A time to be born, and a time to die;
a time to plant, and a time to uproot the planted;

A time to kill, and a time to heal;
a time to break down, and a time to build up;

A time to weep, and a time to laugh;
a time to mourn, and a time to dance;

A time to scatter stones, and a time to gather stones;
a time to embrace, and a time to refrain from embracing;

A time to seek, and a time to lose;
a time to keep, and a time to cast away;

A time to rend, and a time to mend;
a time to be silent, and a time to speak;

A time to love, and a time to hate;
a time for war, and a time for peace." - (Ecclesiastes 3:1-8)

This passage is one of the most famous and poetic in all of Tanach. Yet, there is an obvious inference that needs to be more closely followed: don't take anything to an extreme; there is a place for different types of behavior depending upon the circumstances. If we were meant to engage only in certain character traits all of the time, this passage wouldn't have been written. Hence, it's letting us know that there needs to be a balance. Given the appropriate time and place, even dreaded aspects of life such as hatred and war can be necessary.

It shouldn't come as a surprise that the key to life is moderation. In all sorts of areas, striving for the middle road is usually the way to go. From health to politics to character, staying away from extremes can help improve not only an individual's life but also civilization as a whole. Despite the fact that most people acknowledge the indispensability of moderation, few people seem to focus on actually achieving it. Instead, there is a tendency for people to simply label those with whom they disagree as "extremist," even when the person making the charge is guilty of having taken some action too far.

The Rambam teaches that we should strive for shvil hazahav, a golden mean. He states, "The right way is the mean in every one of a person's character traits" (Mishneh Torah, Laws of Character Development 1:4). However, there is one exception: correcting a bad trait. In such an instance, a person should temporarily go to the opposite extreme. For example, if someone gossips habitually, they should not say a bad word about anyone for a sustained period of time. By engaging in this process, they should be able to make their way back to the mean. The logic of the Rambam's approach has been explained by commentators with an analogy: if a bamboo cane is bent in one direction and needs to be straightened, simply holding the cane straight will not help; it must be bent in the opposite direction until it bounces back to the middle.
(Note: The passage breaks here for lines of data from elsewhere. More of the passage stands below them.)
Simulation summary

With revPBE, we obtain for Sr2HfPbO6 (space group I4/m) (remark: doubtful: it includes the strain energy of another functional's geometry) a ΔH_f of -2.3 eV atom⁻¹.
With LAK, we obtain for WGe2SiO8 (space group No. 143) (remark: doubtful: it includes the strain energy of another functional's geometry) a ΔH_f of -2.0 eV atom⁻¹.
With DFT-PBE, we obtain for AlTaTiC (space group No. 187) (remark: doubtful: it includes the strain energy of another functional's geometry) a ΔH_f of -0.7 eV atom⁻¹.
Calculations on ordered Sn0.1Ge0.8Si0.1 (space group No. 8) with DFT-PBE (remark: doubtful: it includes the strain energy of another functional's geometry) yield a ΔH_f of 0.0 eV atom⁻¹.
With DFT-r2SCAN, we obtain for ScY2AlO6 (space group P-6m2) a ΔH_f of -3.7 eV atom⁻¹.
With MS2, we obtain for ordered Si0.5Ge0.5 (space group No. 44) (remark: doubtful: it includes the strain energy of another functional's geometry) a ΔH_f of 0.0 eV atom⁻¹.
With DFT-PBE, we obtain for ordered Na0.25Rb0.75H (space group No. 42) a ΔH_f of -0.1 eV atom⁻¹.
With rSCAN, we obtain for Ga2AlPAs2 (space group Imm2) (remark: doubtful: it includes the strain energy of another functional's geometry) a ΔH_f of -0.5 eV atom⁻¹.
With DFT-PBEsol, we obtain for ordered LiCl0.5Br0.5 (space group No. 156) a ΔH_f of -1.8 eV atom⁻¹.
With DFT-PBEsol, we obtain for Ti2ZrSr3O9 (space group No. 123) a ΔH_f of -3.3 eV atom⁻¹.
With DFT-PBEsol, we obtain for NbMoSi2 (space group No. 166) a ΔH_f of 0.0 eV atom⁻¹.
Calculations on VWTa3C5 (space group No. 44) with WC (remark: doubtful: it includes the strain energy of another functional's geometry) yield a ΔH_f of -0.4 eV atom⁻¹.
With DFT-PBEsol, we obtain for In3NP2 (space group No. 156) a ΔH_f of 0.0 eV atom⁻¹.
Calculations on Mg2Co3Ni3C2 (space group P-4m2) with PET-OMat-S (machine-learned potential) yield a ΔH_f of -0.1 eV atom⁻¹.
In experiments on CdAl2O4 (Fd-3m), the formation enthalpy is -1917 kJ/mol, or -2.838 eV/atom (298 K, Kubaschewski's thermochemical tables). Calculations on spinel cadmium aluminate (space group No. 227) with DFT-r2SCAN (remark: doubtful: it includes the strain energy of another functional's geometry) yield a ΔH_f of -2.7 eV atom⁻¹.
With DFT (LDA), we obtain for ordered WS1.5Se0.5 (space group No. 156) a ΔH_f of -0.9 eV atom⁻¹.
Calculations on HfZr2Ti3N6 (space group P3m1) with MS2 (remark: doubtful: it includes the strain energy of another functional's geometry) yield a ΔH_f of -1.8 eV atom⁻¹.
Calculations on InPdLaO4 (space group No. 107) with DFT-PBE yield a ΔH_f of -1.7 eV atom⁻¹.
Calculations on NiGeSTe (space group No. 160) with PET-OMat-S (machine-learned potential) yield a ΔH_f of -0.1 eV atom⁻¹.
With PBE+rVV10L, we obtain for VCr3N4 (space group Pmmm) (remark: not the ground state; doubtful: it includes the strain energy of another functional's geometry) a ΔH_f of -0.6 eV atom⁻¹.
As measured, Fe4N (Pm-3m) has a formation enthalpy of -10.67 kJ/mol (298 K). Calculations on γ′-Fe4N (space group Pm-3m) (spins ferromagnetic) with DFT-PBE yield a ΔH_f of -0.1 eV atom⁻¹.
Calculations on In4P2AsSb (space group R3m) with SevenNet-l3i5 (machine-learned potential) yield a ΔH_f of -0.2 eV atom⁻¹.
With DFT-PBE, we obtain for DyFe2Co2B (space group Cmm2) a ΔH_f of -0.3 eV atom⁻¹.
Calculations on ordered Ru2Si0.25Ge0.75 (space group No. 187) with optB88-vdW (remark: doubtful: it includes the strain energy of another functional's geometry) yield a ΔH_f of 0.1 eV atom⁻¹.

Crystal, Theory, Total magnetic moment per atom [Bohr magnetons per atom]
tetragonal molybdenum(IV) oxide, DFT (PBE), 0.67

## V2CrIr2CuAl2 [P-4m2]
r2SCAN results
ρλ along the worst axis: 181 ×10⁻¹⁶ Ω m²

## Ca3RhZn [Pmmn]
r2SCAN results
ρλ along the worst axis: 31.9 ×10⁻¹⁶ Ω m²

## AuSr2 [Pnnm, #58]
r2SCAN results
ρλ along the worst axis: 35.6 ×10⁻¹⁶ Ω m²

## LaPd2Rh3 [P6/mmm, #191]
r2SCAN results
ρλ along the worst axis: 11.3 ×10⁻¹⁶ Ω m²

## NbSiZr [P4/nmm, #129]
r2SCAN results
ρλ along the worst axis: 25.9 ×10⁻¹⁶ Ω m²

## AuCa2CuSb2 [Pm, #6]
r2SCAN results
ρλ along the worst axis: 854 ×10⁻¹⁶ Ω m²

## CsF7Pb2 [Cmmm, #65]
r2SCAN results
ρλ along the worst axis: 72.6 ×10⁻¹⁶ Ω m²

## Al2Pt3 [P-3m1, #164]
r2SCAN results
ρλ along the worst axis: 10.4 ×10⁻¹⁶ Ω m²

## ThFe2SiC [Cmcm]
r2SCAN results
ρλ along the worst axis: 142 ×10⁻¹⁶ Ω m²

## Mn4NbTa [P-3m1, #164]
r2SCAN results
ρλ along the worst axis: 27.6 ×10⁻¹⁶ Ω m²

## PdTaTi [P4/nmm, #129]
r2SCAN results
ρλ along the worst axis: 15.1 ×10⁻¹⁶ Ω m²

## Ag4Al3Sr2 [Fmmm, #69]
r2SCAN results
ρλ along the worst axis: 16.4 ×10⁻¹⁶ Ω m²

## Y2NiPd [P21/m]
r2SCAN results
ρλ along the worst axis: 24.0 ×10⁻¹⁶ Ω m²

## AlCFe2Mn [C2/m, #12]
r2SCAN results
ρλ along the worst axis: 29.2 ×10⁻¹⁶ Ω m²

## AgBiPtTe3 [Pnma, #62]
r2SCAN+rVV10 results
ρλ along the worst axis: 122 ×10⁻¹⁶ Ω m²

## Sr8Y [I4/mmm]
r2SCAN results
ρλ along the worst axis: 61.1 ×10⁻¹⁶ Ω m²
spin polarization P of the electric current: -18 %

## HfN4ScY2 [P2/m, #10]
r2SCAN results
ρλ along the worst axis: 19.1 ×10⁻¹⁶ Ω m²

## CuNbPdTi [P4mm, #99]
r2SCAN results
ρλ along the worst axis: 17.9 ×10⁻¹⁶ Ω m²

## N4ScY2Zr [P2/m, #10]
r2SCAN results
ρλ along the worst axis: 19.5 ×10⁻¹⁶ Ω m²

## BaGeIrSr [R3m, #160]
r2SCAN+rVV10 results
ρλ along the worst axis: 100 ×10⁻¹⁶ Ω m²

## Fe6Si5 [C2/m, #12]
r2SCAN results
ρλ along the worst axis: 28.3 ×10⁻¹⁶ Ω m²
spin polarization P of the electric current: 69 %

## SrAg2RhF8 [P2/m]
r2SCAN results
ρλ along the worst axis: 105 ×10⁻¹⁶ Ω m²
spin polarization P of the electric current: -100 %

## AsLa4Te3 [Cmmm, #65]
r2SCAN+rVV10 results
ρλ along the worst axis: 27.3 ×10⁻¹⁶ Ω m²

## Ir2La2Mg [C2/c, #15]
r2SCAN results
ρλ along the worst axis: 49.7 ×10⁻¹⁶ Ω m²

## Sn2Sr [P-3m1, #164]
r2SCAN results
ρλ along the worst axis: 239 ×10⁻¹⁶ Ω m²

## FeNiRuTa [Pmmm, #47]
r2SCAN results
ρλ along the worst axis: 13.5 ×10⁻¹⁶ Ω m²
spin polarization P of the electric current: -41 %

## Co6FeRh [Amm2, #38]
r2SCAN results
ρλ along the worst axis: 9.93 ×10⁻¹⁶ Ω m²
spin polarization P of the electric current: 53 %

## As4AuNi [P2_1/c, #14]
r2SCAN results
ρλ along the worst axis: 16.8 ×10⁻¹⁶ Ω m²

## In2Rh3Sn [P-3m1, #164]
r2SCAN results
ρλ along the worst axis: 11.3 ×10⁻¹⁶ Ω m²
spin polarization P of the electric current: 34 %

## AsLa6S2Se3 [C2/m, #12]
r2SCAN+rVV10 results
ρλ along the worst axis: 28.4 ×10⁻¹⁶ Ω m²

## CuO6SbTe [P-31c, #163]
r2SCAN+U results
ρλ along the worst axis: 427 ×10⁻¹⁶ Ω m²

## Mo2NbV [Pmma, #51]
r2SCAN results
ρλ along the worst axis: 10.3 ×10⁻¹⁶ Ω m²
β-BaZrP$_2$O$_8$; DFT-PBEsol; E$_f$: -2.91 eV per atom
trigonal Zn$_6$S$_5$Se (space group P31m, no. 157); rev-vdW-DF2; E$_f$: -0.88 eV per atom
tetragonal Sb$_3$Se$_2$ (space group I4/mmm, no. 139); r2SCAN+rVV10; E$_f$: 0.18 eV per atom
orthorhombic osmium tetraphosphide (OsP$_4$) (space group C222$_1$, no. 20); PET-OMat-S (machine-learned potential); E$_f$: -0.36 eV per atom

Take any concept - even something generally regarded as good - to an unthinkable extreme and the result can be quite problematic. Giving too much of one's income to charity is as unreasonable as giving too little of it to charity; refusing to engage in necessary war is as irresponsible as seeking out unnecessary war; loving everyone (including evil people) all of the time is as absurd as never loving anyone any of the time; the list goes on and on. This conclusion can be drawn by simply using logic and common sense. Yet, there's a reason why people tend to drift to one extreme or another: it's easier than having to think through issues and act accordingly.

Whether religious or secular, liberal or conservative, man or woman, people have a tendency to feel a sense of purity above others by drifting to an extreme. However, this will neither lead to more interpersonal decency nor a better world. Ironically, the way to combat extremes isn't by maintaining the opposite extreme, but by striving for moderation. Even the Rambam's advice for correcting a bad trait is only meant to be done temporarily. Just as people seek to alleviate themselves from excessive temperatures, we should seek to alleviate ourselves from behavioral excesses. Unless there are extenuating circumstances, there is no substitute for moderation.